2. A tappet as claimed in claim 1, wherein said first member is connected to the second by means of a thread, the axis of which is parallel to said axial direction, said resilient element being connected to said members to generate a resilient moment able to rotate the second member relative to the first and thus give rise to said axial movement between them, said resilient element being mounted between said members with a predetermined torsional pre-load when the first is in contact with said stem and the second in contact with said cam.

3. A tappet as claimed in claims 1 or 2, wherein said first member is a cylindrical member provided with two cavities, namely a lower cavity arranged to contain the end of said stem, and an upper cavity arranged to house at least part of said second member, said second member being bounded by an outer cylindrical surface provided with a thread arranged to engage with a corresponding thread provided on the inner lateral surface of said upper cavity.
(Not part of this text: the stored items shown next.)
Calculated properties

Compound; Space group; Functional; Remark; Highest-frequency Γ mode without LO–TO splitting [cm-1]
Au2ScGaSe4; P-3m1; SevenNet-0 (machine-learned potential); without LO-TO splitting; 251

First-principles data

| Crystal | Space group | System | Theory | Volume per atom [Å3/atom] | lab value |
|---|---|---|---|---|---|
| Sr2PbTiO6 | P4mm | - | SevenNet-l3i5 (machine-learned potential) | 15.1 | - |
| Co$_2$C | Pnnm | +3.6% biaxial strain in the (001) plane | PBE | 9.5 | unstrained Co2C (Pnnm): volume 9.38 Å³/atom (diffraction) |
| Cs$_2$AuMnCl$_6$ | P-3m1 | - | MACE-MPA-0 (machine-learned potential) | 30.6 | - |
| ZrP2 | Pnma | +1% uniaxial strain along [010] | PBE | 16.9 | unstrained ZrP2 (Pnma): volume 16.69 Å³/atom (diffraction) |
| trigonal Te | - | - | PBE+D3(BJ) | 31.7 | volume 33.94 Å³/atom (diffraction) |
| CsLiWO$_4$ | F-43m | - | r²SCAN | 21.5 | - |
| ZrN | P63/mmc | -4.5% biaxial strain in the (0001) plane | WC | 11.2 | unstrained ZrN (Fm-3m): volume 11.99 Å³/atom (diffraction) |
| TiHfNbN3 | P3m1 | - | r²SCAN | 10.6 | - |
| Hf$_2$ZrTiS$_2$Se$_6$ | Cm | +1.5% biaxial strain in the (100) plane | r2SCAN+D3(BJ) | 24.3 | - |
| NiFe | P-6m2 | - | PBEsol | 10.8 | NiFe (P4/mmm): volume 11.49 Å³/atom (diffraction) |
| Rb$_4$Cu$_3$VF$_{12}$ | I4/mmm | - | PBE+U | 15.3 | - |
| NaLi$_4$VO$_4$ | Pmmn | - | PBE+U | 11.4 | - |
| ZrVC2 | R-3m | - | optB86b-vdW | 10.8 | - |
| CoRu | P6$_3$/mmc | - | PBEsol | 12.0 | - |
| 3R beta-In$_2$Se$_3$ | - | - | PBE+D3(BJ) | 24.9 | volume 27.85 Å³/atom (diffraction) |
| CdZnSi$_2$O$_6$ | R3 | +1.5% uniaxial strain along [1-100] | PBEsol | 9.8 | - |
Calculated properties

When HfCdN2 in R-3m, no. 166 ((0001) in-plane biaxial strain of -0.8%) is calculated with SCAN+rVV10, the cell volume per atom is 12.4 Å³ per atom. When Zr2CdN in R3m, no. 160 is calculated with PET-OMat-S (machine-learned potential), the cell volume per atom is 17.8 Å³ per atom. When TiCdCu2S4 in I-42m, no. 121 (uniaxially strained by -1.5% along [100]) is calculated with PET-OMat-S (machine-learned potential), the cell volume per atom is 20.4 Å³ per atom. When Hf2Ba3O7 in I4/mmm, no. 139 ((100) in-plane biaxial strain of -0.75%) is calculated with DFT-r2SCAN, the cell volume per atom is 15.7 Å³ per atom. When Mo2O2BrCl7 in P1, no. 1 is calculated with SevenNet-0+D3(BJ) (machine-learned potential), the cell volume per atom is 22.5 Å³ per atom. When Au2AgY in I4/mmm, no. 139 is calculated with DFT-PBEsol, the cell volume per atom is 19.5 Å³ per atom. We ran DFT-r2SCAN on Cd2Sn3O8 in C2/m (at 3 GPa) and found that its cell volume per atom is 13.2 Å³ per atom. When HgCd3STe3 in P3m1, no. 156 is calculated with Stillinger-Weber (force field), the cell volume per atom is 31.4 Å³ per atom. We ran DFT-PBEsol on TiNbCr4 in F-43m and found that its cell volume per atom is 13.2 Å³ per atom. We ran PET-MAD-S 1.6 (machine-learned potential) on In2PN in P3m1, no. 156 and found that its cell volume per atom is 20.2 Å³ per atom. We ran TPSS on Cd2Ni3W in P4/mmm, no. 123 and found that its cell volume per atom is 14.1 Å³ per atom. When GaRbGe in P6_3/mmc, no. 194 is calculated with DFT-HSE06, the cell volume per atom is 30.6 Å³ per atom.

Computed values

evGW0 from r²SCAN run on Sr2OCl2 in Ibam finished: minimum direct band gap (evGW0) = 6.11 eV
evGW0 from r²SCAN run on Zn2SiO4 phase III finished: minimum direct band gap (evGW0) = 6.25 eV [measured: Zn2SiO4 (willemite, R-3): band gap 5.4 eV]
evGW0 from r²SCAN run on tetragonal Ba2HfO4 in I4/mmm finished: minimum direct band gap (evGW0) = 5.74 eV
evGW0 from r²SCAN run on Ba2HfTiO6 in P4mm finished: minimum direct band gap (evGW0) = 4.92 eV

## Br1 Cs1 Ge1 I2 in Cm
r2SCAN+rVV10 results
electron density-of-states effective mass: 0.30 mₑ
effective density of states in the conduction band at 300 K: 4.1e+18 cm^-3
E_CB2 − E_CB1: 0.11 eV
effective hole mass: 0.12 mₑ
effective hole mass for density of states calculations: 0.12 mₑ
300 K effective density of valence-band states NV: 1.1e+18 cm^-3

## Ni2 P1 Zn1 in Pnma
r2SCAN results
minimum nickel–phosphorus bond distance d_min: 2.21 Å
minimum nickel–zinc bond distance d_min: 2.54 Å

Simulation summary

With r2SCAN+rVV10, we obtain for the (001) surface of Tl2ZrTe3 (P21/m) a depth of the conduction band minimum below the vacuum level in semilocal DFT of 3.61 eV and an IE (semilocal DFT) of 3.73 eV.

With r2SCAN+rVV10, we obtain for the (010) face of In4Sb3P (No. 25) a depth of the conduction band minimum below the vacuum level in semilocal DFT of 4.45 eV and an IE (semilocal DFT) of 4.64 eV.

With r2SCAN+rVV10, we obtain for the (001) face of TeSe2O6 (No. 14) (remark: the crystal distorts in a learned potential) a depth of the conduction band minimum below the vacuum level in semilocal DFT of 3.86 eV and an IE (semilocal DFT) of 5.92 eV.

With r2SCAN, we obtain for the (11-20) face of Sr7Hf(BO3)6 (No. 148) (remark: about 1.2 eV more on a face of like energy) a depth of the conduction band minimum below the vacuum level in semilocal DFT of -0.44 eV and an IE (semilocal DFT) of 4.43 eV.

Computed values

Calculations on vanadium replacing Hf in hafnium tantalum boride HfTaB4 (space group P6/mmm) (1 out of 4) with r²SCAN yield a cell length a of 3.088 Å and a ⟨d⟩ from the doped site to its 12 NNs of 2.452 Å.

Calculated properties

Task: estimate the r2SCAN+rVV10 result for YTh<sub>2</sub>Sn<sub>2</sub>S<sub>3</sub> in I4/mmm, no. 139.
Answer: bulk modulus 89 GPa

Q: What does linear response in r2SCAN give for LaRhSi in P2<sub>1</sub>3, no. 198 (spin-orbit: if heavy)?
A: The electron-phonon coupling λ is 0.32.

Q: What does r2SCAN+rVV10 give for CdTiSnS<sub>4</sub>Cl<sub>2</sub> in P3m1, no. 156?
A: The shear modulus is 19 GPa and the Young's modulus is 48 GPa.

Q: What does DFT-r2SCAN give for ordered In<sub>0.25</sub>Al<sub>0.75</sub>As (110) in I-42m, no. 121?
A: The surface energy is 0.8 J/m2.

Task: estimate the DFT-r2SCAN result for Fe<sub>2</sub>NiBe<sub>2</sub>Ga in P4/mmm, no. 123.
Answer: largest atomic moment 2.60 μB, magnetisation 0.00 T, size of the spin polarisation at Fermi level 0.00 % and lead of parallel spins over the best other order -37 meV per magnetic atom

Q: What does DFT-HSE06 give for Cs3KSe4 in Immm?
A: The complexity factor of the holes in HSE06 is 1.5, the hole mass in HSE06, in the lightest direction is 1.57 mₑ, the hole mass in HSE06, in the heaviest direction is 6.65 mₑ, the least vertical distance from the holes' band to the next, near its edge, in HSE06 is 0.06 eV, the assured complexity factor of the holes in HSE06 is 1.5 and the assured density-of-states mass of the holes in HSE06 is 3.95 mₑ.

Q: What does r2SCAN+rVV10 give for YBiO3 in P4/nmm?
A: The magnetic moment is 0.0 μB/atom.

Q: What does r2SCAN, averaged at 300 K, over all directions give for θ-Al<sub>2</sub>O<sub>3</sub> in C2/m, no. 12?
A: The mean hole mass is 3.22 mₑ.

Simulation summary

## tetragonal Co₂WMo₅ (space group #115)
PBEsol results
Mo₃Co–W₃Co mixing energy (Pm3̄n endmembers as reference): -2.345 meV/atom
VRH Poisson's ratio: 0.303
longitudinal wave speed c_L in a polycrystal: 6.204 km/s
polycrystalline transverse sound velocity: 3.295 km/s
Debye temperature derived from elastic moduli: 453.1 K

## orthorhombic CoW₂Mo (space group #40)
HSE12s results
remark: doubtful
Mo₃Co–W₃Co mixing energy (Pm3̄n endmembers as reference): -12.34 meV/atom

DFT results

Task: estimate the Eliashberg theory (on r2SCAN's linear response, with PBEsol's spin-orbit correction) result for CaAcPt4 intermetallic (F-43m, cubic).
Answer: γ (r2SCAN, with SOC correction if any) 16.38 mJ/(mol K²), Tc (anisotropic Eliashberg, r2SCAN, any SOC correction included) 0.9 K, total EPC strength 0.50, isotropic Migdal–Eliashberg critical temperature 0.8 K, London magnetic penetration depth of the defect-free crystal (r2SCAN plus any SOC correction) 59 nm and ξ_clean (r²SCAN, incl. spin-orbit coupling correction, if any) 472 nm

Q: What does r2SCAN+rVV10 give for YAlSe3 (yttrium aluminum selenide) (R3m, rhombohedral)?
A: The density is 4.44 g/cm³, the formation energy with respect to competing phases is 62 meV atom⁻¹ and the atomization energy per atom is 4.77 eV per atom.

Experiment gives NbN (hexagonal epsilon-NbN, P63/mmc) a bulk modulus of 373.3 GPa (ceramic, 300 K, ultrasonic interferometry).
Q: What does r²SCAN give for delta′-NbN (P6_3/mmc, hexagonal)?
A: The compression modulus is 334 GPa.

Q: What does r²SCAN give for the (110) surface plane of MoZn3 intermetallic (Pm-3m, cubic)?
A: The WF is 4.33 eV.

Q: What does r²SCAN give for KHf3Te6 (potassium hafnium telluride) (C2/m, monoclinic)?
A: The calculated VBM–CBM gap is 0.00 eV.

Task: estimate the r²SCAN result for Pr6Ga11NbO28 (C2).
Answer: density 6.02 g/cm³ and formation energy with respect to competing phases 22 meV atom⁻¹

Task: estimate the r²SCAN result for the (310) surface of Nb3Re2C (P4132).
Answer: WF 4.17 eV

Task: estimate the r²SCAN result for Nb3Si2 (niobium silicide) (P4/mbm, tetragonal).
Answer: mean atomic volume 15.9 Å^3/atom

Task: estimate the HSE06, on the structure from r2SCAN result for ordered Mg0.25Zn0.75O (Cm, monoclinic).
Answer: high-frequency dielectric constant (HSE06) 3.47

Task: estimate the Boltzmann equation in r2SCAN, with Cr's mass set to 96 result for Mg3CrN4 (magnesium chromium nitride) (Pmn2_1, orthorhombic) (temperature: 300, mass of: Cr, mass: 96.0).
Answer: Tr(κph)/3 at T = 300 K from the phonon Boltzmann equation at the r2SCAN level, with one atomic species assigned a different mass 28.36 W m-1 K-1, largest eigenvalue of κ_lat (r2SCAN, phonon BTE, T = 300 K, one element's mass altered) 30.89 W m-1 K-1, lowest directional κL at 300 K (r2SCAN, phonon BTE, mass of one element altered) 23.78 W m-1 K-1, κL,max/κL,min at 300 K (r²SCAN, BTE, mass of one element modified) 1.30, isotopically pure average lattice thermal conductivity at 300 K (r2SCAN, BTE, one element's mass changed) 29.07 W m-1 K-1 and mean relative phonon linewidth at 300 K (BTE, r2SCAN, one element's mass changed) 0.88 %

Q: What does r²SCAN give for Hf3NiN (hafnium nickel nitride) (Cmcm, orthorhombic)?
A: The compression modulus is 184 GPa.

Task: estimate the r²SCAN result for DyZrSn intermetallic (I4/mmm, tetragonal).
Answer: formation energy from the elements -0.67 eV per atom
Zr4IrRh2Co (Pm, no. 6) was studied in HSEsol (remark: doubtful: it includes the strain energy of another functional's geometry), where its energy relative to the composition-weighted average of Zr4Rh3Co and Zr4Ir3Co in their Pm forms equals -6.460 meV atom⁻¹.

DFT (PBEsol) predicts that neutral P on the Al site in ordered Ga0.5Al0.5P (P3m1) (36-atom supercell, elemental reference states) (remark: doubtful: it includes the strain energy of another functional's geometry) has a formation energy of 2.81 eV.

hybrid DFT (HSE06) gives a Mn atom occupying a Zn lattice site (site 3 of 3) in ordered Mg0.5Zn0.5O (P3m1) (11.1% Mn-doped) a calculated gap between filled and empty levels of 2.204 eV, a net spin moment of the cell of 5 μB and a largest spin moment on one atom of 4.023 μB.

DFT (PBE) predicts that a neutral Pd vacancy in PdAu2 (I4/mmm) (27-atom cell, Au-rich) has a formation energy of 0.62 eV.

DFT (PBE) predicts that a (100) thin film of ordered W0.5Mo0.5Si2 (~8 Å slab cut parallel to {001} of the tetragonal parent structure, with As occupying the outermost Si sites) has a work function of 4.75 eV.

{"formula": "TiAs2O7", "sg": "C2/c, No. 15", "xc": "r2SCAN+rVV10", "ΔH_f [eV/atom]": -1.94}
{"compound": "cubic InB3N4", "space_group": "#215", "method": "DFT (PBEsol)", "average lattice thermal conductivity at room temperature [W/mK]": 15.93, "directionally averaged lattice thermal conductivity at room temperature without isotope scattering [W/mK]": 16.08, "average high-frequency dielectric constant": 5.660, "long-wavelength refractive index n_∞ averaged over polarisation directions": 2.379, "Δn (n_e − n_o)": 0.000}
{"compound": "rhombohedral NiPtSi4", "space_group": "#166", "method": "HSE06 hybrid DFT", "remark": "doubtful: it includes the strain energy of another functional's geometry", "ΔE_f [eV atom⁻¹]": -0.4}
{"compound": "cubic barium stannate", "space_group": "#221", "method": "HSE06 hybrid DFT", "a-axis length [Å]": 4.125, "D_calc [g cm⁻³]": 7.194, "mean nearest-neighbor separation [Å]": 2.233, "expt.": "a = 4.117 Å (cubic), density 7.24 g/cm³"}
{"compound": "Fe5Ge", "space_group": "P-3m1", "method": "HSE06 hybrid DFT", "net magnetic moment μ [μ_B/atom]": 2.4}
{"compound": "cubic MnTiBa2O6", "space_group": "#225", "method": "r2SCAN meta-GGA", "remark": "not the ground state; without LO-TO splitting", "highest optical phonon frequency at Γ [1/cm]": 712}
{"compound": "Nb2Cr3Mo", "space_group": "R-3m", "system": "-1% biaxial strain in the (0001) plane", "method": "DFT (PBEsol)", "remark": "without LO-TO splitting", "highest optical phonon frequency at Γ [1/cm]": 406}
{"compound": "tetragonal PdMg2", "space_group": "#139", "method": "HSE06 hybrid DFT", "remark": "without LO-TO splitting", "highest optical phonon frequency at Γ [1/cm]": 299}
{"compound": "rhombohedral ScAuS2", "space_group": "#166", "system": "on the lattice of AuAlS2", "method": "DD-r²SCANH", "calculated bandgap energy [eV]": 1.6}
{"compound": "hexagonal TlNaS2", "space_group": "#187", "system": "on the lattice of NaTlSe2", "method": "r2SCAN meta-GGA", "remark": "doubtful", "calculated bandgap energy [eV]": 0.8}
{"compound": "rhombohedral EuOCl (europium oxychloride)", "space_group": "#166", "method": "LDA (VWN)", "N(E) within ~0.2 eV of E_F [states/eV per atom]": 2.011, "spin polarization P close to the Fermi level [%]": 100, "largest atomic spin magnetic moment [μB]": 6.105}
{"compound": "trigonal MgSr2BaSi2O8", "space_group": "#164", "method": "DFT (PBEsol)", "ΔE_f [eV atom⁻¹]": -3.1}
{"compound": "trigonal TaHf2Se4Te2", "space_group": "#156", "system": "-1% uniaxial strain along [1-100]", "method": "HSE06+D3(BJ)", "calculated bandgap energy [eV]": 0.0}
First-principles data

| formula | space group | system | functional | remark | result |
|---|---|---|---|---|---|
| GaMg2AgO4 | I-42m, #121 | - | HSE06 hybrid DFT | - | theoretical band gap 2.44 eV |
| GaSb3As4 | P-3m1 | - | HSE06 hybrid DFT | - | lowest zone-center optical phonon frequency (negative if imaginary) -125.0 cm⁻¹ |
| LaCaAuAg | F-43m | - | HISS | - | electronic density of states near the Fermi level (within about 0.2 eV) 0.694 states/eV per atom; mean carrier speed at the Fermi energy 5.416 10⁵ m/s; G_Hill 21.77 GPa; VRH Young's modulus 57.42 GPa; elastic stiffness constant C11 80.04 GPa; elastic stiffness constant C12 39.25 GPa |
| Ga2At3 | I41/amd, #141 | +1.5% equibiaxial strain in (110), other strain components zero | HSE06 hybrid DFT | - | energy relative to the unstrained structure 1.944 meV/atom; average in-plane stress (tensile positive) 0.525 GPa |
| Zn3HgSe2Te2 | R3m, #160 | under uniaxial strain of -1% in the [1-100] direction | r2SCAN meta-GGA | - | theoretical band gap 0.00 eV |
| Sc4S2TeSeH4 | C2/m | - | r2SCAN meta-GGA | - | m_h* (harmonic average over directions) 0.201 m_e |
| VCs2OF5 | I4mm, #107 | - | MACE-MPA-0 (machine-learned potential) | - | bulk elastic modulus 13 GPa |
| Mo2WO8 | P-3m1, #164 | biaxially strained by +1.5% in the (0001) plane | rVV10 | - | volume per atom 15.5 A^3/atom |
| GeSb2Se4 | R-3m, #166 | external pressure of 0.5 GPa | DFT-LDA | - | theoretical band gap 0.00 eV |
| Zn6Te5S | Cm, #8 | biaxially strained by +2% in the (001) plane | M05-2X | - | theoretical lowest direct bandgap 3.978 eV |
| ZrHf3Ba4O12 | P4/mmm, #123 | - | HSE06+BSE | - | lowest direct exciton binding energy 0.451 eV; E_X (lowest bright state) 4.593 eV; n at 589 nm including e–h interaction 2.174 |
| GaInMgTe2S2 | P1, #1 | - | DFT (PBEsol) | - | bulk elastic modulus 31 GPa |
| Mn2YGe2 | I4/mmm, #139 | - | HISS | - | theoretical band gap 0.00 eV |
| MgRbH2F | P4/mmm, #123 | under uniaxial strain of +0.75% in the [110] direction | SOGGA11 | without LO-TO splitting | highest phonon wavenumber at q = 0 (without LO–TO splitting) 809 cm⁻¹ |
| Sr2PdSn3 | Cm | - | r2SCAN meta-GGA | - | electronic density of states near the Fermi level (within about 0.2 eV) 0.309 states/eV per atom; isotropically averaged Drude plasma energy 2.648 eV; direction-averaged resistivity scaling figure of merit (ρ_0λ) 38.77 10⁻¹⁶ Ω m² |
| AuBiTe2 | R-3m, #166 | - | BLYP | - | volume per atom 44.3 A^3/atom |
| CuGdOSe | P4/nmm, #129 | - | HLE17 | - | total magnetic moment per atom 1.75 μB/atom |
| VZr2Se3Te3 | P3m1, #156 | - | HSE06 hybrid DFT | - | total magnetic moment per atom 0.18 μB/atom |
| Al2VZr | I4/mmm, #139 | at the lattice parameters of TiVAl2 | r2SCAN meta-GGA | - | lowest zone-center optical phonon frequency (negative if imaginary) 123.5 cm⁻¹; ρ_ab (phonon-limited, 300 K) 15.47 uOhm cm; c-axis resistivity due to electron-phonon scattering at 300 K 19.15 uOhm cm; EPC constant λ 0.383; mean free path of electrons at 300 K 8.181 nm |
| RhRbTe2 | R-3m, #166 | - | B1WC | - | theoretical lowest direct bandgap 1.429 eV |
| RhLiS2 | R-3m, #166 | - | DFT (PBEsol) | doubtful | ε_∞ (isotropic average) 13.24; static refractive index n(0) averaged over directions 3.639 |
| thallium(I) oxide | P-3m1, #164 | at the lattice parameters of Cs2O | r2SCAN+rVV10 | - | avg. NN distance r_NN 2.711 Å; mean distance between the thallium site and the 3 closest atoms 2.711 Å |
| SnAuPd4 | C2, #5 | - | HSE06 hybrid DFT | - | E_form -0.45 eV atom⁻¹ |
| thortveitite-type scandium pyrogermanate | - | biaxially strained by -3% in the (100) plane | optB88-vdW | - | volume per atom 12.3 A^3/atom |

First-principles data

compound  case  method  remark  initial-state O 1s binding-energy shift (relative to its element's mean in the defect-free film) [eV]  initial-state O 1s binding-energy shift (relative to the same atom without the defect) [eV]
amorphous InGaZnO4 (cooled at 270 K/ps)  O atom (bonded to 3 In; 2.89 Å from the defect) at an O vacancy holding one H (charge +1; as H on metal; the missing O was bonded to 2 In and 2 Zn; nearest metals Zn at 1.7 Å, Zn at 2.0 Å, In at 2.1 Å, In at 3.0 Å and In at 3.5 Å)  DFT-r2SCAN  not checked against measurements; a learned potential made the glass; without the cell's charged background, about 0.2 eV higher per unit of positive charge; with the core hole its sign may differ  -0.52  0.08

Computed values

r²SCAN gives BaCu2Se4 in I41/a, no. 88 a mass density of 5.179 g/cm3, a mean nearest-neighbor separation of 2.481 Å, a lattice parameter along the a axis of 8.139 Å, a c of 11.24 Å and a mean bond length between the Se site and its 2 nearest neighbours of 2.391 Å.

First-principles data

| formula | symmetry | case | method | result | experimental value |
|---|---|---|---|---|---|
| CaZn3Ga2 | P6/mmm, No. 191 | - | DFT-r2SCAN | formation energy from the elements -0.23 eV/atom | - |
| Cs3RbAgI3 | R-3m | - | r²SCAN+rVV10 | average volume per atom 44.6 Å³/atom | - |
| MnSbO4 | I4_1md, No. 109 | - | r²SCAN+rVV10 | formation energy from the elements -1.85 eV/atom | - |
| PbPdF8 | P-1, No. 2 | - | the Bethe-Salpeter equation (on r²SCAN's bands) | BSE binding energy of the lowest singlet exciton 2.669 eV; energy of the first bright exciton relative to the lowest singlet exciton 1888 meV; total oscillator strength f_tot of the first bright exciton 0.23 per nm³; singlet–triplet energy gap ΔE_ST 474.1 meV | - |
| mixed-valence perovskite CsAuBr3 | - | - | PBE0 | calculated min. direct gap 2.22 eV; D_calc 5.09 g cm⁻³ | optical gap 1.6 eV (distorted perovskite, optical reflectivity) |
| Cs2NiP2 | Cmcm, No. 63 | temperature: 300 | Boltzmann equation in PET-MAD, on a structure that the potential relaxed and DFT didn't | average lattice thermal conductivity at 300 K from the Boltzmann transport equation with a machine-learned potential 0.92 W/(m·K); maximum directional lattice thermal conductivity κ_lat at T = 300 K (BTE with MLIP force constants) 1.38 W/(m·K); min. principal κ_L (300 K, BTE, MLIP) 0.57 W/(m·K); ratio of maximum to minimum directional lattice thermal conductivity at 300 K from the Boltzmann transport equation with a machine learning interatomic potential 2.43; isotropic average of κ_l at 300 K in the absence of isotopic disorder (MLFF-based Boltzmann transport calculation) 0.93 W/(m·K); phonon ⟨Γ/ω⟩ at 300 K (MLIP, BTE) 3.4 % | - |
| Sr4NiPtCu2 | P-6m2, No. 187 | - | anisotropic Eliashberg theory in r²SCAN | anisotropic Eliashberg T_c (r2SCAN) 0.0 K | - |
| HgV2O6 | C2/m, No. 12 | - | DFT-r2SCAN | static dielectric constant ε_0 12.9 | - |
DFT results

compound; symmetry; system; functional; lowest optical phonon frequency at Γ (imaginary shown as negative) [cm-1]
HgZnSSe; R3m; +3% biaxial strain in the (0001) plane, other dimensions held; Stillinger-Weber (force field); 74.59
antifluorite Mg2Si; -; ε_[111] = +2.4%, uniaxial; r2SCAN; 256.6
orthorhombic Ag1 Co1 Mo2; Pmm2, No. 25; -; SevenNet-l3i5 (machine-learned potential); 14.61
rhombohedral Mg1 O6 Sn2 Zn1; R3, No. 146; -; MACE-MPA-0 (machine-learned potential); 117.8
MgGa2GeN4; Pmm2; -; PBEsol; 137.9
Cd3MgS2Se2; R-3m; -; MACE-MPA-0 (machine-learned potential); 49.76
V2Mn4GeSi; P4/mmm; -; r2SCAN; 182.6
rhombohedral Ag1 Cu4 Pt2; R3m, No. 160; -; SevenNet-0 (machine-learned potential); 31.43
LuNi2; Fd-3m; on the lattice of ScNi2; r2SCAN; 133.6
PbZn4S3Se2; C2/m; -; PET-OMAD-S (machine-learned potential); -44.81
tetragonal Hf6 Rh1 Ru1; I4/mmm, No. 139; -; PBEsol; 86.89
tetragonal Pd3 Pt1 Si4 Zr2; P-4m2, No. 115; -; PET-OMat-S (machine-learned potential); 57.24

4. A tappet as claimed in one of the preceding claims, wherein said resilient element is constituted by a spiral spring, one of its ends being fixed to said first member and its other end to said second member.

5. A tappet as claimed in claim 4, wherein said spring are substantially bent and are inserted into corresponding bores in said members.

6. A tappet as claimed in one of claims 2 to 5, wherein said thread is a thread of trapezium cross-section.

7. A tappet as claimed in claim 6, wherein the profile of said thread comprises two sides of different inclination to the thread axis.

8. A tappet as claimed in one of claims 3 to 7, wherein axial slack is provided between the sides of said thread of the first member and said thread of the second member.

9. A tappet as claimed in one of claims 2 to 8, wherein comprising means for eiiminating sticking which could occur between said second member and said cam as a result of dimensional variations in said members and said cam produced by temperature changes.

10. A tappet as claimed in claim 9, wherein said means are provided by disposing said cam relative to said tappet such that the central plane through the cam is positioned at a predetermined distance e from the diametrical plane through said tappet perpendicular to the axis of rotation of the cam, such that the cam transmits to said second member a force which is eccentric to the axis of the member, such that when any sticking occurs between the cam and tappet, said force generates a friction moment on said second member which is sufficient to make it rotate, so eliminating the sticking.

11. A mechanical tappet with automatic takeup of slack, substantially as described and illustrated in the accompanying drawing.